Text excerpt:
:::
As long as it's not a viable entry to the obfuscated-C-contest,that is.
As you can see, I've used both lower case and upper case in the
different examples. Aside from the #define I'm not sure what's
considered to be more normal.

Sorry that's a lot of questions!

Not to worry. That's why this group exists.
 
D

David Brown

I'm a bit confused over how 'best' to define constants - especially small
integer constants - in C. There seem to be some options so I wondred if you
guys would recommend one over the others.

I'll use a 16-bit port number in each example. The ui16 in the last example
is the typedef of a 16-bit unsigned int.

First option, with #define.
/* Define address port */
#define PORT_A 0x70

Second option, using enum
enum {
port_a = 0x70 /* Address port */
};

Third option, using const
static const ui16 port_a = 0x0070; /* Address port */

Are they all valid and are there any other ways to define integer constants?

I think I know the basics (#define is preprocessor, textual, works for more
than just numbers, widely used, needs parens if an expression etc; enum is
good for assigning consecutive integers, includes limited type info,
possibly modifiable through a pointer(?); const not guaranteed to be safe as
can be modified through a pointer but includes good type info).
:::
Problem set:
• 1. Using the text excerpt on defining constants in C, explain in one or two sentences why const is described as "not guaranteed to be safe".
• 2. Answer these from the text excerpt on defining constants in C:
(a) What is ui16 a typedef of?
(b) Which name and value does the #define line in the first option use?
(c) What kind of assignment is enum said to be good for?

Data extract:
:::
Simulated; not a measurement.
{"material": "amorphous SiO₂/largely crystalline HfO₂ with an oxide layer of 75% Gd and 25% Th", "family": "dipole layers between amorphous silica and largely crystalline hafnia", "design": {"dopant": "Gd", "codopant": "Th", "share": 25}, "added_cations_1e14_per_cm2": {"Gd": 5.44, "Th": 1.81}, "method": "Learned potentials made this structure. NEP89 quenched the two films, and PET-MAD relaxed them, and then, with every mass set to 25 u, melted the middle of the stack at 5000 K, held it at 3200 K for 4.5 ps, cooled it to 1400 K in 9 ps and then to 100 K, and relaxed it. r²SCAN in VASP at 420 eV (PAW, Γ point, dipole correction) then relaxed it for up to 12 steps, towards 0.12 eV/Å. Atoms tagged 0 stayed where the potentials put them, and those tagged 2 moved as one body. A threshold shift is the vacuum step of a blank, which is the same stack with a layer of HfO₂, less this stack's. The learned potential is poor for open 4f shells, so it melted Y in place of Gd, and only the DFT relaxation tells the two apart. There Gd is trivalent, with its 4f electrons held in the core, so their levels are left out of the gap. Our DFT code has no PAW file of Eu, Gd or Yb with 4f in the core, so VASP calculated these cells. The undoped ones are our DFT code's.", "check_against_measurements": "This method missed its check: for six elements, differences between mean shifts were 0.32 V off, where 0.25 was allowed and predicting no change gives 0.44. That supports a large change's direction, and not its size. The other quantities are unchecked. Measured with Gd alone, in other stacks: about −0.35 V from a cap of unknown dose, though +0.11 V without the gate's silicon overlayer (Caraveo-Frescas et al., Applied Physics Letters, 2012). No measured shift was compared for Th.", "limits": "There is no silicon channel, gate metal or fixed charge, and the layer was put at the interface by hand. The potentials have no explicit long-range electrostatics. PET-MAD's energies favour large dipoles more than r²SCAN's do, so it probably exaggerates differences between layers. The slab's free faces can set its gap. The melt's height is fixed by an assumed volume for each oxide, which the added thickness mostly repeats.", "note": "This is one small glass. Its step scatters from glass to glass by 0.6 to 1.2 V, depending on the layer, so only the mean of many is a prediction. A state's shares are of its weight inside VASP's PAW spheres, and another division would give other shares.", "zero_of_the_shifts": "The blank only adds HfO₂ to HfO₂, which should shift nothing, yet its vacuum step lies 0.26 ± 0.05 V from that of the stack with no layer, for an unknown cause. So the zero of these shifts is unsure by about that much, and those from the blank were mostly more negative than the measured ones.", "threshold_shift_of_all_cells_V": {"mean": -0.355, "standard_error": 0.073, "cells": 128, "mean_from_the_stack_with_no_layer": -0.09}, "r2SCAN": {"vacuum_step_hafnia_less_silica_eV": -2.267, "slab_gap_eV": 3.712, "highest_filled_state_shares": {"O": 0.91, "Si": 0.01, "Hf": 0.01, "Gd": 0.07, "Th": 0.01}, "lowest_empty_state_shares": {"O": 0.14, "Si": 0.0, "Hf": 0.86, "Gd": 0.0, "Th": 0.0}, "threshold_shift_V": 0.323, "largest_force_left_eV_per_angstrom": 0.357, "dopants": {"Gd": {"effective_coordination_number": 5.33, "oxygen_bond_angstrom": 2.294, "share_of_its_oxygens_on_Si": 0.48, "share_of_its_oxygens_on_Hf": 0.39}, "Th": {"effective_coordination_number": 4.61, "oxygen_bond_angstrom": 2.284, "share_of_its_oxygens_on_Si": 0.45, "share_of_its_oxygens_on_Hf": 0.27}}, "Si_O_Si_bridges": 42, "oxygens_on_one_Si": 12, "O_O_bonds": 0}, "structure_from_the_learned_potentials": {"cell_angstrom": [10.5, 10.5, 30.0], "elements": "O O O O O Si Si O Si Si Si Si O O O O O O Si O O O Si O Si Si O Si Si O O O O O O Si O O O O Si O O O O Si Si Si O O O Si Si Si O O O O O O O Si O O O Si O O Si Si O O Hf Hf O Hf Hf O Hf O O O O O Hf O O O O Hf O O Hf Hf Hf Hf Hf O Hf O O Hf Hf O O O O O O O O Hf O O Hf O Hf O O O O O Hf O O Hf O O O O O Hf O O O O Hf O Hf O O O Hf O O O O O Gd O Gd O O O O Gd O O Th Gd O O Gd Th Gd", "tags": "111000101010110100111100010011000101110011101011010100111101110001110000212121122211121111122121111122212111222222222221211111122122211121121222111111111111111111111", "positions_angstrom": [[7.694, 0.471, 10.478], [1.395, 7.837, 10.006], [9.626, 8.838, 13.054], [3.056, 2.138, 5.594], [9.836, 2.84, 7.887], [6.588, 8.017, 8.844], [7.331, 6.927, 14.401], [6.633, 6.939, 7.64], [2.875, 8.263, 9.619], [5.746, 5.693, 7.152], [6.151, 3.391, 11.587], [9.728, 3.36, 6.333], [9.69, 9.376, 10.399], [0.675, 0.762, 14.613], [7.892, 8.933, 8.689], [1.542, 2.001, 12.513], [4.562, 0.267, 6.762], [6.863, 2.815, 7.827], [6.37, 6.577, 11.712], [0.916, 3.35, 14.936], [7.655, 2.762, 11.68], [6.535, 7.352, 10.305], [1.737, 2.535, 6.428], [1.404, 1.349, 7.504], [3.181, 6.99, 7.007], [0.766, 6.362, 10.347], [0.522, 5.616, 8.836], [4.098, 9.515, 7.628], [10.344, 8.68, 11.667], [4.166, 9.545, 13.288], [2.936, 9.624, 8.78], [5.341, 8.984, 8.517], [10.031, 4.957, 6.458], [1.104, 9.912, 11.807], [1.696, 6.51, 6.606], [0.645, 0.987, 11.581], [3.762, 8.532, 10.903], [3.272, 5.076, 13.695], [3.284, 7.019, 8.642], [5.412, 4.876, 8.513], [1.547, 2.058, 14.168], [0.592, 1.535, 10.032], [6.318, 4.992, 11.499], [1.871, 3.975, 7.197], [5.303, 2.833, 12.812], [6.883, 3.196, 6.232], [2.057, 5.921, 13.111], [0.713, 4.86, 15.578], [3.531, 8.483, 6.506], [0.865, 5.829, 14.245], [0.426, 2.668, 5.472], [3.892, 8.187, 12.458], [5.512, 3.273, 8.627], [0.095, 1.511, 8.46], [10.114, 7.037, 11.287], [7.506, 7.0, 12.782], [1.664, 5.582, 11.505], [2.504, 7.558, 13.105], [6.562, 4.777, 6.103], [3.09, 1.726, 14.658], [7.351, 0.569, 13.228], [8.631, 10.082, 9.486], [9.449, 0.382, 8.362], [4.343, 6.039, 6.427], [8.344, 2.953, 5.625], [8.053, 1.215, 11.9], [5.497, 2.871, 10.172], [4.968, 6.988, 12.421], [0.892, 5.282, 7.298], [4.426, 1.811, 6.385], [4.299, 2.592, 7.808], [5.72, 2.302, 5.537], [7.351, 1.762, 24.098], [0.189, 2.605, 20.354], [2.098, 0.619, 24.517], [0.229, 8.194, 20.391], [3.85, 1.769, 24.097], [8.678, 2.158, 16.665], [8.75, 0.88, 18.109], [2.095, 5.872, 24.525], [0.348, 3.022, 22.519], [9.098, 8.312, 24.466], [9.112, 6.857, 20.851], [0.245, 1.288, 18.694], [3.721, 2.762, 20.432], [5.603, 0.619, 24.52], [3.897, 1.341, 18.894], [5.478, 6.223, 17.24], [1.992, 1.567, 20.511], [7.224, 2.927, 20.362], [5.558, 1.703, 20.876], [0.345, 5.548, 22.71], [3.846, 7.022, 24.095], [1.887, 0.138, 18.874], [9.098, 9.68, 22.988], [5.306, 5.412, 19.015], [7.539, 8.21, 20.268], [5.489, 4.222, 20.782], [9.194, 5.51, 19.38], [8.248, 7.166, 18.542], [9.096, 5.87, 24.528], [0.347, 1.765, 24.098], [5.599, 9.684, 22.992], [6.827, 1.771, 18.641], [5.598, 5.875, 24.524], [2.148, 9.132, 20.721], [7.137, 9.641, 18.804], [2.118, 4.174, 20.756], [7.35, 0.297, 22.7], [5.597, 3.061, 24.472], [9.099, 3.057, 24.48], [2.097, 9.686, 22.989], [2.095, 8.314, 24.461], [0.347, 8.274, 22.508], [7.348, 7.02, 24.097], [0.347, 0.301, 22.702], [9.098, 4.43, 23.005], [7.357, 3.02, 22.519], [5.594, 8.315, 24.467], [5.824, 7.002, 20.143], [3.849, 8.274, 22.509], [7.351, 4.499, 18.819], [1.966, 5.1, 18.773], [3.634, 8.156, 16.17], [0.538, 9.126, 18.645], [5.595, 0.318, 19.432], [3.406, 6.454, 19.426], [7.353, 8.269, 22.51], [3.847, 5.547, 22.712], [4.248, 9.274, 18.776], [3.851, 0.3, 22.704], [5.598, 4.435, 23.002], [2.1, 3.06, 24.472], [2.393, 0.376, 17.007], [9.011, 4.152, 20.899], [0.183, 4.037, 18.933], [0.346, 7.022, 24.094], [7.165, 5.356, 14.827], [4.022, 8.123, 20.378], [9.097, 0.614, 24.518], [9.161, 9.415, 20.81], [7.35, 5.546, 22.711], [2.095, 4.433, 23.001], [3.85, 3.022, 22.515], [5.817, 7.47, 14.787], [5.653, 9.409, 20.934], [9.64, 1.135, 12.225], [8.852, 1.716, 20.227], [9.778, 7.846, 16.963], [8.233, 7.885, 15.324], [9.258, 10.151, 14.616], [5.481, 3.513, 16.108], [5.205, 0.276, 15.963], [0.488, 8.701, 15.486], [9.804, 5.243, 16.349], [7.66, 3.988, 16.505], [0.52, 6.564, 19.095], [8.907, 9.901, 16.832], [2.35, 9.574, 15.092], [5.214, 0.946, 13.782], [3.78, 3.951, 18.673], [1.903, 5.044, 16.738], [4.027, 2.02, 16.748], [5.634, 8.572, 16.724], [4.847, 5.388, 15.115]]}, "structure_after_r2SCAN": {"cell_angstrom": [10.5, 10.5, 30.0], "elements": "O O O O O Si Si O Si Si Si Si O O O O O O Si O O O Si O Si Si O Si Si O O O O O O Si O O O O Si O O O O Si Si Si O O O Si Si Si O O O O O O O Si O O O Si O O Si Si O O Hf Hf O Hf Hf O Hf O O O O O Hf O O O O Hf O O Hf Hf Hf Hf Hf O Hf O O Hf Hf O O O O O O O O Hf O O Hf O Hf O O O O O Hf O O Hf O O O O O Hf O O O O Hf O Hf O O O Hf O O O O O Gd O Gd O O O O Gd O O Th Gd O O Gd Th Gd", "tags": "111000101010110100111100010011000101110011101011010100111101110001110000212121122211121111122121111122212111222222222221211111122122211121121222111111111111111111111", "positions_angstrom": [[7.757, 0.342, 10.556], [1.413, 7.756, 10.037], [9.255, 8.874, 12.901], [3.056, 2.138, 5.594], [9.836, 2.84, 7.887], [6.588, 8.017, 8.844], [7.237, 6.229, 14.258], [6.633, 6.939, 7.64], [2.854, 8.254, 9.618], [5.746, 5.693, 7.152], [6.182, 3.262, 11.514], [9.728, 3.36, 6.333], [9.812, 9.32, 10.275], [0.798, 0.449, 14.533], [7.892, 8.933, 8.689], [1.721, 1.718, 12.438], [4.562, 0.267, 6.762], [6.863, 2.815, 7.827], [6.377, 6.404, 11.578], [0.848, 3.012, 14.695], [7.681, 2.662, 11.649], [6.601, 7.324, 10.286], [1.737, 2.535, 6.428], [1.404, 1.349, 7.504], [3.181, 6.99, 7.007], [0.715, 6.322, 10.337], [0.522, 5.616, 8.836], [4.098, 9.515, 7.628], [10.186, 8.614, 11.661], [4.263, 9.217, 13.35], [2.936, 9.624, 8.78], [5.341, 8.984, 8.517], [10.031, 4.957, 6.458], [1.027, 9.721, 11.886], [1.696, 6.51, 6.606], [0.687, 0.82, 11.545], [3.726, 8.53, 10.916], [3.113, 4.667, 13.467], [3.284, 7.019, 8.642], [5.412, 4.876, 8.513], [1.643, 1.749, 14.075], [0.633, 1.425, 10.02], [6.351, 4.84, 11.255], [1.871, 3.975, 7.197], [5.364, 2.83, 12.839], [6.883, 3.196, 6.232], [1.976, 5.677, 13.033], [0.696, 4.44, 15.452], [3.531, 8.483, 6.506], [0.839, 5.585, 14.251], [0.426, 2.668, 5.472], [3.911, 7.958, 12.398], [5.512, 3.273, 8.627], [0.095, 1.511, 8.46], [10.053, 6.991, 11.278], [7.491, 6.656, 12.714], [1.516, 5.425, 11.459], [2.527, 7.286, 13.045], [6.562, 4.777, 6.103], [3.162, 1.51, 14.661], [7.438, 0.563, 13.289], [8.673, 10.044, 9.475], [9.449, 0.382, 8.362], [4.343, 6.039, 6.427], [8.344, 2.953, 5.625], [8.132, 1.141, 11.931], [5.491, 2.725, 10.138], [4.92, 6.735, 12.186], [0.892, 5.282, 7.298], [4.426, 1.811, 6.385], [4.299, 2.592, 7.808], [5.72, 2.302, 5.537], [7.294, 0.964, 23.869], [0.083, 1.848, 20.132], [2.041, -0.179, 24.289], [0.189, 7.443, 20.174], [3.793, 0.971, 23.869], [8.615, 1.357, 16.366], [8.599, 0.165, 17.942], [2.038, 5.074, 24.297], [0.29, 2.224, 22.29], [9.041, 7.514, 24.238], [9.051, 6.096, 20.659], [0.101, 0.499, 18.528], [3.657, 1.977, 20.255], [5.545, -0.18, 24.292], [3.804, 0.492, 18.843], [5.474, 5.191, 16.936], [1.874, 0.836, 20.304], [7.143, 2.196, 20.146], [5.528, 0.936, 20.684], [0.288, 4.75, 22.482], [3.788, 6.224, 23.866], [1.792, -0.581, 18.702], [9.041, 8.882, 22.76], [5.273, 4.634, 18.774], [7.521, 7.452, 20.036], [5.428, 3.46, 20.563], [9.181, 4.783, 19.173], [8.29, 6.471, 18.363], [9.038, 5.072, 24.299], [0.29, 0.967, 23.87], [5.542, 8.885, 22.764], [6.671, 1.083, 18.403], [5.54, 5.076, 24.296], [2.108, 8.374, 20.52], [7.15, 8.963, 18.659], [2.093, 3.407, 20.564], [7.293, -0.501, 22.471], [5.54, 2.263, 24.244], [9.042, 2.259, 24.252], [2.04, 8.888, 22.76], [2.037, 7.515, 24.232], [0.29, 7.476, 22.28], [7.291, 6.221, 23.869], [0.29, -0.498, 22.474], [9.04, 3.631, 22.777], [7.3, 2.222, 22.29], [5.537, 7.517, 24.238], [5.806, 6.288, 19.8], [3.791, 7.476, 22.28], [7.334, 3.761, 18.614], [1.935, 4.351, 18.62], [3.482, 7.569, 15.989], [0.549, 8.347, 18.432], [5.552, -0.459, 19.254], [3.411, 5.655, 19.228], [7.295, 7.471, 22.282], [3.79, 4.749, 22.483], [4.246, 8.483, 18.565], [3.794, -0.498, 22.476], [5.541, 3.637, 22.774], [2.042, 2.262, 24.244], [2.332, -0.168, 16.885], [8.968, 3.387, 20.677], [0.151, 3.272, 18.717], [0.289, 6.223, 23.866], [7.268, 4.612, 14.476], [3.984, 7.353, 20.143], [9.039, -0.184, 24.29], [9.124, 8.655, 20.605], [7.293, 4.748, 22.483], [2.038, 3.635, 22.773], [3.792, 2.224, 22.287], [5.641, 6.542, 14.58], [5.589, 8.628, 20.729], [9.721, 1.129, 12.217], [8.724, 0.97, 20.005], [9.772, 7.205, 16.642], [7.938, 7.154, 15.367], [9.276, 10.065, 14.67], [5.652, 2.449, 15.596], [5.174, -0.445, 15.954], [0.356, 8.388, 15.204], [9.768, 4.702, 16.239], [7.679, 3.308, 16.252], [0.544, 5.771, 19.037], [8.843, 9.22, 16.702], [2.329, 9.117, 14.936], [5.344, 0.775, 13.898], [3.754, 3.123, 18.46], [1.861, 4.485, 16.625], [4.068, 1.343, 16.763], [5.509, 7.734, 16.471], [4.887, 4.375, 14.576]]}, "run_times": ["melt and quench of 2 cells with the learned potential PET-MAD, 64 runs (165 atoms): 2,091 to 6,829 s each on 4 vCPUs (AMD EPYC, Intel Xeon).", "r²SCAN relaxation in VASP, 128 runs (165 atoms): 1,042 to 4,880 s each on 16 vCPUs (AMD EPYC, Intel Xeon).", "HSE06 single point in VASP, 4 runs (165 atoms): 1,781 to 2,546 s each on 16 vCPUs (AMD EPYC)."]}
:::
Per-task answers:
• 1. A const is not guaranteed to be safe because it can be modified through a pointer.

• 2.
(a) A 16-bit unsigned int.
(b) The name PORT_A and the value 0x70.
(c) Assigning consecutive integers.